The next big TV role for Bryan Cranston will be in Showtime’s legal thriller “Your Honor,” a limited series coming next year from Robert and Michelle King, the team behind “The Good Wife” and “The Good Fight.” Also part of the project is Peter Moffat, originator of “The Night Of” on HBO. Production begins this fall in New Orleans on “Your Honor,” which will be the first major TV role for Cranston in a series since “Breaking Bad.”
It was one of several announcements from Showtime in the early days of the TV Critics Association winter press tour in Pasadena.

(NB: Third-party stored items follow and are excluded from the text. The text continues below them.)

Task: estimate the DFT (PBE) result for Y2HfGeO7 [No. 8] (at 5 GPa).
Answer: unit cell dimension a 25.83 angstrom, lattice parameter b 3.606 angstrom, unit-cell parameter c 5.820 angstrom, mass density 6.651 g/cc and ⟨d_NN⟩ 1.974 angstrom

Q: What does DFT (PBEsol) give for BaZrIn6 [No. 123] (-1% uniaxial strain along [001])?
A: The unit cell dimension a is 4.653 angstrom, the unit-cell parameter c is 9.211 angstrom, the mass density is 7.640 g/cc, the ⟨d_NN⟩ is 3.181 angstrom, the minimum first-shell coordination distance d_min of Ba is 3.290 angstrom and the longest Ba bond length in the first coordination shell is 3.408 angstrom.

Task: estimate the DFT (PBE) result for AlB3N4 [No. 156] (-2% biaxial strain in the (11-20) plane).
Answer: unit cell dimension a 2.671 angstrom, unit-cell parameter c 8.797 angstrom, mass density 3.479 g/cc, ⟨d_NN⟩ 1.565 angstrom, minimum first-shell coordination distance d_min of N 1.503 angstrom and longest N bond length in the first coordination shell 1.650 angstrom

Task: estimate the DFT (r2SCAN) result for Pt2Ge3 [No. 62] (+2.4% uniaxial strain along [001]).
Answer: unit cell dimension a 16.30 angstrom, lattice parameter b 3.421 angstrom, unit-cell parameter c 6.354 angstrom, mass density 11.40 g/cc, ⟨d_NN⟩ 2.513 angstrom and minimum first-shell coordination distance d_min of Ge 2.499 angstrom

Task: estimate the DFT (LDA) result for Na2Zn3Te4 [No. 215] (+1% biaxial strain in the (111) plane).
Answer: unit cell dimension a 6.355 angstrom, mass density 4.872 g/cc, ⟨d_NN⟩ 2.729 angstrom, minimum first-shell coordination distance d_min of Na 2.723 angstrom, longest Na bond length in the first coordination shell 2.812 angstrom and out-of-plane strain normal to (111) -1.620 %

Q: What does PBE+U give for BeGd2Ge3 [No. 69]?
A: The unit cell dimension a is 8.170 angstrom, the lattice parameter b is 8.223 angstrom and the unit-cell parameter c is 14.14 angstrom.

Q: What does DFT (r2SCAN) give for forsterite (Mg2SiO4) (+1.5% uniaxial strain along [100])?
A: The unit cell dimension a is 10.31 angstrom, the lattice parameter b is 5.939 angstrom, the unit-cell parameter c is 4.737 angstrom, the mass density is 3.220 g/cc, the ⟨d_NN⟩ is 1.757 angstrom and the minimum first-shell coordination distance d_min of Mg is 2.060 angstrom.
Experiment gives Mg2SiO4 (Pnma) a = 10.198, b = 5.983, c = 4.753 Å (neutron powder diffraction, on the paper's own axes). Experiment gives unstrained Mg2SiO4 (Pnma) a density of 3.2 g/cm³ (theoretical density).

Q: What does DFT (PBE) give for LiLaPbP2 [Pmmm] (+0.75% uniaxial strain along [100])?
A: The unit cell dimension a is 4.111 angstrom, the lattice parameter b is 4.164 angstrom, the unit-cell parameter c is 6.511 angstrom, the mass density is 6.183 g/cc, the ⟨d_NN⟩ is 2.706 angstrom and the minimum first-shell coordination distance d_min of La is 3.138 angstrom.

Q: What does DFT (PBEsol) give for K2BiCPO7 [No. 11] (+1.5% uniaxial strain along [100])?
A: The unit cell dimension a is 5.942 angstrom, the lattice parameter b is 7.093 angstrom, the unit-cell parameter c is 9.742 angstrom, the mass density is 3.578 g/cc, the ⟨d_NN⟩ is 1.700 angstrom and the minimum first-shell coordination distance d_min of C is 1.249 angstrom.

Task: estimate the DFT (r2SCAN) result for Nb3Au [Pm-3n] (-1% uniaxial strain along [111]).
Answer: unit cell dimension a 5.210 angstrom, mass density 11.17 g/cc, ⟨d_NN⟩ 2.681 angstrom, minimum first-shell coordination distance d_min of Nb 2.605 angstrom, longest Nb bond length in the first coordination shell 3.223 angstrom and strain averaged over the two transverse directions 0.401 %
When unstrained Nb3Au (A15, Pm-3n) is measured, a = 5.203 Å (arc-melted, annealed in vacuum 1 week at 1400 C).

Task: estimate the DFT (PBEsol) result for YTiO3 [No. 221].
Answer: unit cell dimension a 3.842 angstrom, mass density 5.412 g/cc and ⟨d_NN⟩ 2.080 angstrom

Q: What does DFT (PBE) give for Sc2In2AlN5 [No. 107]?
A: The unit cell dimension a is 3.207 angstrom, the unit-cell parameter c is 22.60 angstrom, the mass density is 5.952 g/cc, the ⟨d_NN⟩ is 2.159 angstrom, the minimum first-shell coordination distance d_min of N is 2.059 angstrom and the longest N bond length in the first coordination shell is 2.560 angstrom.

Among the others is a contemporary sequel of “The L Word,” 15 years after it first premiered. Several original stars, including Jennifer Beals, Katherine Moennig and Leisha Hailey, will return, joining a new ensemble reflecting the LGBT community in Los Angeles, said Showtime entertainment co-president Gary Levine.
“We’re going into production this summer, aiming for a premiere toward the end of this year,” he said.
Series creator Ilene Chaikin will return, alongside show runner Marja-Lewis Ryan.
Another comeback is “Penny Dreadful: City of Angels” a continuation of the “Penny Dreadful’ story set in 1930s Los Angeles from original creator John Logan. Paco Cabezas (“Into the Badlands”) will direct.
Also upcoming is an untitled pilot from Gael Garcia Bernal and Jonas Cuaron (“Gravity”), a thriller concerning an undocumented Mexican-America family.
There was a tantalizing look at just the makeup involved in turning Russell Crowe into Roger Ailes for the limited series “The Loudest Voice” about the creation of Fox News that will also star Naomi Watts, Sienna Miller, Annabelle Wallis and Seth MacFarlane.
The eighth and final season of “Homeland” has been bumped from June to fall because of “production demands of our international locations,” Levine says. But he added, “Having now read the first few scripts, I can tell you it will be a breathless, surprising, and moving ride to its conclusion.”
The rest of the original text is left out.